By Joel Nelson on Oct 10, 2022 in Technology
5G, the next generation mobile network, launched in 2020, following in the footsteps of a steady progression of voice capability, call and text encryption, data transmission, video calling, mobile internet. 1G started it all in 1981, 2G came 11 years later, and 3G and 4G made their entries in 2001 and 2012, respectively.
5G figures to impact everything from entertainment and healthcare to farming and robotic factory workers, meeting an ever-growing need for high data rates for virtual, augmented and mixed reality.
So is 6G the inevitable next step in this evolution? On one hand, 5G, which promises significantly faster data rates, higher connection density and lower latency, among other things, hasn’t even been fully deployed. But “in the next 10 years, we can expect massive changes and new technologies coming into our lives which will require more and more connectivity at higher speeds as we transfer more and more data,” says Dr. Shaghik Atakaramians, a senior lecturer at the University of New South Wales Sydney’s School of Electrical Engineering and Telecommunications.
She continues, “We can imagine completely autonomous systems; or multi-sensory extended reality which integrates the five traditional human senses with the digital world; or real-time remote telesurgery; or complete virtual shopping malls.”
‘Always on a 6G path’
That means, New York City-based technology information consultant Lifewire says, that “technology always pushes forward and standards take a long time to mature, so we’ve always been on a path to a 6G world. We’ve managed to go from 1G to 5G in such a relatively short amount of time, so 6G is just the natural progression towards faster and better wireless connectivity.”
Once developed, 6G most likely will involve using ultrahigh frequencies (millimeter waves) of the radio spectrum. It might eventually approach the upper limits of this spectrum and reach extremely high frequency levels of 300 gigahertz, or even terahertz ranges.

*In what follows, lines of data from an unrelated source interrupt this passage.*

Surrogate-model predictions

[surrogate HSE06] ZB GaAs, nearest-neighbour pair of the Nb_Ga substitutional defect and Be on the Ga sublattice: energy gain upon Be_Ga(-1) + Nb_Ga(+2) → Be_Ga–Nb_Ga(+1) = 0.51 eV
[ML-estimated HSE06] quartz-type GeO2, P replacing an O atom next to Zr substituting for Ge (remark: shallow levels aren't counted): transition level for +5/+4 relative to the VBM = 0.45 eV
[estimated r2SCAN] wurtzite GaN, mobile interstitial Zr [+2]: activation energy for migration = 1.8 eV
[ML-HSE06] wurtzite ZnO, Ti on the Zn sublattice directly beside In substituting for Zn (remark: shallow levels aren't counted): +3/+2 level relative to the VBM = 1.86 eV
[ML-estimated HSE06] Si-I, interstitial Cu atom in the first coordination shell of the K interstitial: Fermi-level-dependent binding energy at the valence band's top = -0.2 eV
[ML-HSE06] monoclinic ZrO2, Ti atom occupying a Zr site beside Ta replacing a Zr atom: stabilization energy of the pair in Ta_Zr(0) + Ti_Zr(-2) → Ta_Zr–Ti_Zr(-2) = 0.06 eV
[ML-predicted HSE06] wurtzite AlN, substitutional sodium on the aluminum sublattice beside manganese replacing an aluminum atom: binding energy (positive if they attract) (Mn_Al(+2) + Na_Al(0) → Mn_Al–Na_Al(+2)) = 0.62 eV
[ML-predicted HSE06] hafnon, HfSiO4, C substituting for Hf as a nearest neighbour of a single Mo atom replacing Hf (remark: shallow levels aren't counted): transition level above valence band (-4/-5) = 6.69 eV
[ML-HSE06] 4H-SiC, Al on Si's site next to N on C's site: binding energy (positive if they attract) (Al_Si(-1) + N_C(+1) → Al_Si–N_C(0)) = 0.96 eV
[ML-predicted HSE06] wurtzite BeO in P63mc, 1NN complex of Cu at an interstitial site with W at a site normally held by Be: binding energy (positive if they attract) (W_Be(0) + Cu_i(+1) → W_Be–Cu_i(+1)) = 1.23 eV
[ML-estimated HSE06] diamond, first-neighbour pair formed by Pt substituting for C and a single Sb atom replacing C (remark: shallow levels aren't counted): +1/0 ionization level above the VBM = 1.68 eV
[ML-predicted HSE06] HfO2 in Pca21, Se at a site normally held by O immediately neighbouring Mg occupying one Hf site: neutral-state association energy = 3.14 eV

5G’s latency – the time it takes for data to be transferred between its original source and its destination, measured in milliseconds – is very low, around 4 milliseconds. 6G networks might bring this down even further, maybe even to near-zero. The millimeter wave frequency bands in the 24 GHz to 52 GHz range, pioneered by 5G and likely to soon be extended up to 100 GHz, will be used by 6G as well. 6G networks could have 50-100 times the capacity of 5G networks.
Network as a connector and controller
And when will 6G deploy? The progression has been 1 new G about every 10 years, putting 6G’s debut at around 2030. Some recent 6G development milestones include LG Electronics transmitting 6G terahertz data at a frequency range of 155 to 175 GHz over 350 yards outdoors; the U.S. Department of Homeland Security completing a study on the early development of 6G; and the transmission by Chinese researchers of 1 terabyte of data, the equivalent of Wikipedia’s entire contents, over 3,000 feet in a second. China also orbited a satellite to test 6G capabilities in 2020.
Some observers say that as intriguing as it is to look ahead to 6G, if 5G works out as expected and manufacturers, regulators and telecom companies keep evolving the tech, a next-generation network might not even be necessary. But if and when 6G does happen, it “will bring all physical things into the realm of compute. It will act not only as a connector but also as a controller of physical systems—ranging from simple terminals to complex and performance-sensitive robot control systems, and augmented reality applications—offering computing intertwined with communication in a network compute fabric for high efficiency and dependability,” predicts Swedish telecommunications services provider Ericsson.
Ultimately, says Lifewire, “whether it’s with 6G, 7G or another ‘G,’ we’ll have such incredibly fast speeds that no progress bars or wait times will be required for any normal amount of data, at least at today’s standards. Everything will just be available … instantly, and we won’t need to keep making new terms to describe it.”